Here are some tips to make the process smoother and easier for event planners looking for creative contacts in a city they are unfamiliar with:

  1. Look for objective reviews online: any local supplier in the events space is going to have a network of existing clients and should have at least a few reviews online. You can look them up on Google+ or Yelp. While many people tend to post on Facebook or LinkedIn when they are looking for a supplier, I am not sure if that is the best way to find unbiased recommendations as anyone who gets mentioned is likely a friend of the recommender. Though they genuinely may believe that supplier is good, what you need are professional recommendations from people in your situation who have actually worked with the kind of person you are seeking.
  2. Skip the RFP: While some events companies and third party event management teams may be obliged to issue an RFP, doing an online search and simply reaching out to the top few suppliers directly is likely going to yield the same results and give you a chance to get to know your supplier more directly than you would through an RFP process. As well, many RFPs often ask for more than is really necessary, particularly when hiring smaller suppliers like photo / video teams. Using the RFP as a screen can have the unforeseen consequence of actually filtering out the better candidates because the wish list increases the proposed cost. A quick call can often identify easy ways to cut costs while still yielding the same quality service in the end.

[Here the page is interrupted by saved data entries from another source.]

# A fitted model's guesses for materials that may not exist (not calculations)

Compound & Method & Remark & Electron barrier [eV] \\
\hline
silicon (001)–yttrium dodecaboride interface, with Al segregation & ML-r2SCAN with HSE06 band edges & this method failed a lab check & 0.44 \\
zinc sulfide (001)–Nb$_{3}$Au interface & ML-r2SCAN with HSE06 band edges & this method failed a lab check & 1.18 \\
zinc selenide (110)–V$_{3}$Pt interface & ML-r2SCAN with HSE06 band edges & this method failed a lab check & 0.84 \\
zinc oxide (0001)–ditantalum boride interface & ML-r2SCAN with HSE06 band edges & this method failed a lab check & -0.67 \\
aluminum nitride (10-10)–nickel diantimonide interface & ML-r2SCAN with HSE06 band edges & this method failed a lab check & 2.78 \\
β-Ga$_{2}$O$_{3}$ (100)–RhIn interface & ML-r2SCAN with HSE06 band edges & this method failed a lab check & 0.46 \\
gallium nitride (10-10)–Pd$_{5}$B$_{2}$ interface & ML-r2SCAN with HSE06 band edges & this method failed a lab check & 0.94 \\
InAlAs$_{2}$ (001)–YIr interface & ML-r2SCAN with HSE06 band edges & this method failed a lab check & 0.26 \\
gallium nitride (0001)–YNi interface & ML-r2SCAN with HSE06 band edges & this method failed a lab check & 0.75 \\
AuZn on β-Ga2O3(100) & ML-r2SCAN with HSE06 band edges & this method failed a lab check & 0.45 \\
silicon (001)–ZrZn$_{2}$ interface & ML-r2SCAN with HSE06 band edges & this method failed a lab check & 0.24 \\
indium arsenide (001)–NbRh interface & ML-r2SCAN with HSE06 band edges & this method failed a lab check & -0.35 \\
gallium nitride (10-10)–Ni$_{4}$B$_{3}$ interface & ML-r2SCAN with HSE06 band edges & this method failed a lab check & 0.87 \\
AlGaN$_{2}$ (10-10)–Cu$_{3}$Se$_{2}$ interface & ML-r2SCAN with HSE06 band edges & this method failed a lab check & 2.19 \\
O-terminated diamond (111)–Pd$_{5}$B$_{2}$ interface & ML-r2SCAN with HSE06 band edges & this method failed a lab check & 3.35 \\
Nb4N5 on c-BN(110) & ML-r2SCAN with HSE06 band edges & this method failed a lab check & 2.92 \\
aluminum nitride (10-10)–ZrNi$_{3}$ interface & ML-r2SCAN with HSE06 band edges & this method failed a lab check & 2.84 \\
RhAs on diamond(111) & ML-r2SCAN with HSE06 band edges & this method failed a lab check & 4.19 \\
6H-SiC (000-1)–copper diselenide interface & ML-r2SCAN with HSE06 band edges & this method failed a lab check & 1.66 \\
indium phosphide (001)–YAg interface & ML-r2SCAN with HSE06 band edges & this method failed a lab check & 0.01 \\
F-terminated diamond (110)–Nb$_{3}$Te interface & ML-r2SCAN with HSE06 band edges & this method failed a lab check & 0.73 \\
Mo on diamond(110) & ML-r2SCAN with HSE06 band edges & this method failed a lab check & 4.34 \\
AlGaN$_{2}$ (10-10)–TiNi$_{2}$Ga interface & ML-r2SCAN with HSE06 band edges & this method failed a lab check & 1.61 \\
c-BN (001)–dysprosium interface & ML-r2SCAN with HSE06 band edges & this method failed a lab check; 4f levels left out & 3.46 \\
4H-SiC (000-1)–ditantalum boride interface & ML-r2SCAN with HSE06 band edges & this method failed a lab check & 1.28 \\
TiOs on AlSb(110) & ML-r2SCAN with HSE06 band edges & this method failed a lab check & 0.91 \\
Sr5Si3 on c-BN(110) & ML-r2SCAN with HSE06 band edges & this method failed a lab check & 1.92 \\
Ca2In on O-terminated diamond(110) & ML-r2SCAN with HSE06 band edges & this method failed a lab check & 3.61 \\
aluminum nitride (10-10)–ZrCr$_{2}$ interface & ML-r2SCAN with HSE06 band edges & this method failed a lab check & 2.54 \\
3C-SiC (110)–Zr$_{3}$Cu$_{4}$Si$_{2}$ interface & ML-r2SCAN with HSE06 band edges & this method failed a lab check & 0.42 \\
β-Ga$_{2}$O$_{3}$ (-201)–niobium monoxide interface & ML-r2SCAN with HSE06 band edges & this method failed a lab check & -0.03 \\
Tb on β-Ga2O3(001) & ML-r2SCAN with HSE06 band edges & this method failed a lab check; 4f levels left out & -0.06 \\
Estimates from a network trained on simulations (not calculations)

ML-DFT-HSE06 run on Se21H16FBr (space group P-1) finished: predicted VBM–CBM gap = 2.5 eV
ML-DFT-HSE06 run on Cu4GeRu2SeO12 (space group P-1) finished: predicted VBM–CBM gap = 1.2 eV
ML-G0W0 with spin-orbit coupling run on TiCuSrSe3 (space group Cmcm) finished: predicted VBM–CBM gap = 0.9 eV
ML-DFT-HSE06 run on In6O2N (space group Pnnm) finished: predicted VBM–CBM gap = 0.0 eV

formula  space group  method  resistivity at 300 K [μΩ cm]
monoclinic Cu3Ga3Al2Hf5P2  P2  ML-r²SCAN  38.6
Estimates, from a fitted model

Table. ML-estimated fundamental band gap [electron-volts].
PtBr₂ [I4₁/acd, tetragonal]: 1.8
Sr₀.₈₅Pb₀.₁₅Mn₂SnS₄: 1.5
CsAl₀.₆S₁.₄O₆: 7.7
Sb₁₁(TlO₆)₅: 3.0
Ni0.86Ge0.14I2: 1.6
LiBi(PSe₃)₂: 1.3
CsI0.6Br0.4: 6.2
Dy₀.₇₅La₂.₂₅Mg₀.₅SiS₇: 2.8
YFe₂Li₀.₀₀₀₁O₁.₉₉₉₉: 1.1
Cu₂GePbS₄: 1.8
Lu₀.₂Tb₀.₈VO₄: 3.6
Co₀.₀₆Mg₀.₉₄O: 5.0
EuSnHgO₄: 2.5
Al3.9In0.1SnS7: 3.3
Be₀.₅Mg₀.₅P₂: 1.9
Rb₂Zn₃S₄: 3.8
K₂BaGe₃Te₈: 1.1
RbInBr3 [I4/mmm]: 2.6
PbRu₂O₆ [P3̄1m, trigonal]: 0.41
HoIO: 4.5
Co₆Ge₆H₁₂O₂₄: 3.6
Rb₂AgCl₂I: 3.5
Mn2Ru1.92Ta0.08O7: 0.59
NbTl3Se4 [I-43m]: 1.7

According to ML-HSE06, a (310)-oriented TiBi2O5 surface in Cmc21 (from the bulk band edges) has an ionization potential of 7.68 eV.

Surrogate-model predictions.

At the ML model of a learned potential level, amorphous Sc44Y33Ta23 oxide shows a density of 5.41 g/cm³.

At the ML model of a learned potential level, a-Ge16Ga12Te72 shows a density of 5.33 g/cm³.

Task: estimate the ML-r²SCAN result for MgNiRh2N (Pmmn).
Answer: interband ε2 (0.5 eV) 69

Q: What does ML-r²SCAN give for Ca3Hg2In2 (C2/m)?
A: The interband ε2 (0.5 eV) is 47.

Q: What does ML-r²SCAN give for LaAu3Sn4 intermetallic (P4/mmm)?
A: The interband ε2 (0.5 eV) is 75.

Q: What does ML-r²SCAN give for MnNi6MoP2 (P21/m)?
A: The interband ε2 (0.5 eV) is 70.

Task: estimate the ML-r²SCAN result for Hf2Y2Ge2N (C2/m).
Answer: interband ε2 (0.5 eV) 35.9

Task: estimate the ML-r2SCAN+rVV10 result for Ta2PdTe6 (I41/a).
Answer: interband ε2 (0.5 eV) 18.2

Task: estimate the ML-r²SCAN result for Co5In2GaB2 (cobalt indium gallium boride) (R-3m).
Answer: interband ε2 (0.5 eV) 39.2

Q: What does ML-r²SCAN give for ordered Zr1.5Ti0.5Cu (Fd-3m)?
A: The interband ε2 (0.5 eV) is 93.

Estimates, from a fitted model

For each compound: ML-estimated energy of formation [eV/atom]; ML-estimated thermal conductivity [W/m·K]; ML-estimated atomic volume [Å³]; ML-estimated Vickers hardness H_V [GPa]; ML-estimated highest phonon frequency ω_max [meV]
NbAl$_{0.8}$Cu$_{1.2}$ is -0.27 18 14.64 8.8 47
Be$_{0.14}$Zn$_{0.86}$O is -1.98 12 11.26 5.8 89
Ce$_{2}$W$_{2}$O$_{9}$ is -2.99 2.3 13.46 7.1 110
Ce$_{3}$SiC$_{4}$ is -0.49 4.2 16.27 10.1 120
Na$_{3}$PSe$_{3}$ is -0.94 0.9 25.0 1.22 47
ZnCu$_{2}$S$_{2}$ is -0.53 1.3 16.25 2.00 42
FeC$_{3}$O$_{3}$ (space group P2$_{1}$/c) is -0.77 5.7 14.59 4.20 250
H$_{4}$I$_{2}$O$_{8}$Pd is -0.63 1.4 12.28 1.94 270
Ca$_{2}$IN (space group R-3m) is -1.41 2.8 22.8 3.67 52
Ba3Ho4Zr3O15 is -3.76 2.2 14.81 8.8 90
Hf$_{3}$Al$_{2}$ is -0.40 16 19.58 7.5 54
AsPb is -0.11 22 25.8 1.02 11
SiPt$_{3}$ is -0.59 5.4 14.41 4.59 45
Gd3O4 is -3.76 3.3 15.37 7.1 68
corundum-type Co$_{2}$O$_{3}$ is -1.27 18 8.81 16.7 83
Cs$_{2}$AgHoCl$_{6}$ is -2.19 0.47 30.3 0.89 36
Sr$_{4}$Mg$_{2}$Sn$_{2}$GeO$_{12}$ is -2.78 3.1 12.60 9.2 97
GdIO is -2.96 2.7 24.6 3.09 60
Cr3Hg3Pb2S14 is -0.45 0.8 23.2 1.76 58
HfCd$_{2}$O$_{4}$ is -2.40 3.2 12.68 7.0 79
MnCu$_{5}$ is 0.01 76 12.44 2.77 32
HB$_{2}$ is -0.02 24 8.75 11.3 330
Be$_{2}$IrO$_{4}$ is -2.07 13 8.93 16.3 120
BiOBr0.86I0.14 is -1.15 0.9 21.5 1.33 61
Ca$_{3}$Be$_{2}$O$_{5}$ is -3.22 6.4 11.74 7.0 110
V$_{0.75}$Mo$_{0.25}$O$_{2}$ is -2.39 3.6 10.32 10.9 99
Fe1 In5 Nd1 S10 is -0.94 1.0 22.2 2.95 44
NaK2N (space group I-4) is 0.16 2.3 29.1 1.00 42
K$_{2}$CdCl$_{4}$ (space group P4/mmm) is -1.91 1.2 29.1 0.353 31
CsInMo$_{2}$O$_{8}$ (space group Pnma) is -2.06 2.2 19.20 3.16 120
AgAsS$_{3}$ is -0.13 0.75 21.7 0.99 53
CsInO2 is -1.77 3.0 19.82 3.28 72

{"compound": "cubic Ti4Hg3CaO12", "space_group": "Im-3", "method": "ML-HSE06", "estimated band gap [eV]": 3.1}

  3. Go direct: If at all possible, it is always better to hire local talent directly rather than through an agency or intervening layer of event management. Almost all creative services suppliers (photographers, videographers, designers, caterers, etc.) run their own small businesses and are used to dealing directly with clients. If you’ve done your homework and are only approaching vetted (reviewed), quality suppliers you can be at ease knowing you are dealing with a professional. Running through an intermediary can only add cost without any real increase in value.

If you follow these basic guidelines you are likely to land on a proven supplier with whom you can work in confidence. Another advantage of sourcing directly is your chance to garner recommendations for restaurants to visit, or places to see while you are in town if you have a few days on either end of your event left to explore the city.